Azure-Samples / Azure-MachineLearning-DataScience

Creative Commons Attribution 4.0 International
409 stars 369 forks source link

H2O performance comparison has major flaws #42

Closed ledell closed 6 years ago

ledell commented 7 years ago

Hi, I saw some of the benchmarks blogged about here from a recent Strata presentation slidedeck.

There are major flaws in your benchmarking of H2O:

The point of using H2O's Sparkling Water (and rsparkling if you are using R) is to interact with data already in the Spark cluster. When you have data on disk, then you should be using the h2o.importFile() function (to do a parallel read from disk into the H2O cluster) and the h2o package for modeling. There is no need to use rsparkling at all.

Loading to disk into Spark, then from Spark into H2O is an unnecessary task and doing so misrepresents the computational efficiency of H2O as compared to the other tools in this benchmark.
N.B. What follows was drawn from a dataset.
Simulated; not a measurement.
{"formula": "C14H10N6", "space_group": "P-1", "property": "orbital make-up of the electronic states", "method": {"name": "r²SCAN+rVV10, with Löwdin's projections of the states", "program": "our DFT code", "known_error": "In our tests on 61 crystals, our DFT code and VASP agreed within 0.05 eV on a centre and 1 point on a share nine times in ten, but another choice of orbitals often changes a share by 10 to 60% of itself, and typically moves a centre by 0.1 eV, or by 0.3 for an early metal's d and 0.7 for a metal's p."}, "notes": ["Our DFT code projects the states on free atoms' orbitals, made orthogonal by Löwdin's method, and our own script averages over energy, so counts and shares are approximate.", "A shell's centre is the mean energy of the middle 80% of its filled states, over all its element's atoms, and its marks are the means around their 10% and 90% points. Its count includes its share of the bonds, so a formally empty shell has one too.", "What a shell has below the lowest energy that is counted, as in the 2s bands of N, O and F, is left out, so its count can be short.", "Energies are from the valence-band top, and states are counted down to −12 eV. A shell may have gaps between its marks, so its centre is a mean and needn't be a level. Weight in a distant band can pull a mark far out, and the centre too.", "The shares of the highest filled and the lowest empty state are means over any states that are degenerate with them. Those within 0.3 eV can differ, since a flatter band nearby can outweigh that state.", "The rest of the states lies in shells that aren't named, such as most elements' outer s, or in no orbital, as between the atoms.", "The remaining notes are on the crystal's structure and ground state.", "In a crystal of molecules, the gap in r²SCAN+rVV10 was typically 35 to 45% narrower than by G₀W₀ in our tests."], "values": {"filled_shells": {"C 2p": {"electrons_per_atom": 2.8, "centre_eV": -4.79, "lower_mark_eV": -9.6, "upper_mark_eV": -1.0}, "H 1s": {"electrons_per_atom": 0.7, "centre_eV": -5.61, "lower_mark_eV": -9.7, "upper_mark_eV": -2.9}, "N 2p": {"electrons_per_atom": 3.3, "centre_eV": -3.9, "lower_mark_eV": -9.7, "upper_mark_eV": -0.9}}, "shares_within_0.3_eV_of_the_valence_band_top_percent": {"N 2p": 46, "C 2p": 40, "H 1s": 4, "the rest": 10}, "shares_within_0.3_eV_of_the_conduction_band_bottom_percent": {"C 2p": 71, "N 2p": 23, "H 1s": 2, "the rest": 5}, "shares_of_the_highest_filled_state_percent": {"C 2p": 76, "N 2p": 23, "the rest": 1}, "shares_of_the_lowest_empty_state_percent": {"C 2p": 72, "N 2p": 21, "H 1s": 2, "the rest": 5}}, "structure": {"cell": {"a": 7.92, "b": 8.294, "c": 10.046, "alpha": 94.03, "beta": 106.6, "gamma": 109.68}, "sites": [["C", "2i", 0.0304, 0.2489, 0.0576], ["C", "2i", 0.1169, 0.4032, 0.8707], ["C", "2i", 0.1367, 0.9924, 0.705], ["C", "2i", 0.1561, 0.39, 0.013], ["C", "2i", 0.162, 0.7741, 0.5295], ["C", "2i", 0.2383, 0.5419, 0.8332], ["C", "2i", 0.2501, 0.9111, 0.6456], ["C", "2i", 0.2701, 0.7021, 0.477], ["C", "2i", 0.3185, 0.5166, 0.111], ["C", "2i", 0.3947, 0.6631, 0.9394], ["C", "2i", 0.4164, 0.2947, 0.5152], ["C", "2i", 0.4442, 0.0964, 0.3411], ["C", "2i", 0.4464, 0.974, 0.7104], ["C", "2i", 0.4677, 0.7687, 0.5412], ["H", "2i", -0.0077, 0.3056, 0.7924], ["H", "2i", 0.0007, 0.9728, 0.6264], ["H", "2i", 0.0085, 0.723, 0.4814], ["H", "2i", 0.2035, 0.5942, 0.3883], ["H", "2i", 0.219, 0.1309, 0.7466], ["H", "2i", 0.2151, 0.5559, 0.7238], ["H", "2i", 0.2919, 0.0471, 0.2898], ["H", "2i", 0.356, 0.5072, 0.2221], ["H", "2i", 0.4931, 0.7744, 0.915], ["H", "2i", 0.4864, 0.9196, 0.1996], ["N", "2i", 0.0538, 0.2285, 0.1915], ["N", "2i", 0.0936, 0.9157, 0.8237], ["N", "2i", 0.1267, 0.879, 0.0332], ["N", "2i", 0.2039, 0.982, 0.9563], ["N", "2i", 0.3182, 0.34, 0.5614], ["N", "2i", 0.4355, 0.6508, 0.0759]], "relaxed_in": "r²SCAN+rVV10", "starting_structure": "a measured one from the Crystallography Open Database"}, "ground_state": {"method": "r²SCAN+rVV10", "program": "our DFT code", "energy_above_hull_meV_per_atom": 279, "magnetic_order": "none"}, "notes_on_the_results": {"notes": ["The remaining notes are on the crystal's structure and ground state.", "Its volume ends 7% smaller than in the measured structure from which it began. The calculation leaves out thermal and zero-point expansion."]}, "run_times": {"this_property": ["Our DFT code, r²SCAN+rVV10 single point with density of states (60 atoms, 48 k-points, 384-point k-mesh for the density of states): 2.2 min on 16 vCPUs (AMD EPYC)."]}}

In the interest of honest & accurate benchmarking practices, it would be great if you could revise the benchmark to reflect this. If you have any questions on how to do this, please let me know.

All you need to do is load the data from disk using h2o.importFile() and then execute these rows of the benchmark. You can also compute performance directly in H2O using h2o.performace() rather than generating predicted values using h2o.predict(), however there is nothing wrong with generating the predictions and calculating performance metrics manually, it's just faster if you use H2O's h2o.performance() function. To most efficiently write the predictions back to disk, you should be using the h2o.exportFile() function.

mezmicrosoft commented 7 years ago

Thanks for the feedback. We have updated the presentation deck (slide #61) to acknowledge that loading data using h2o.importFile() from the h2o package is likely a more efficient that the approach provided in the slide for h2o.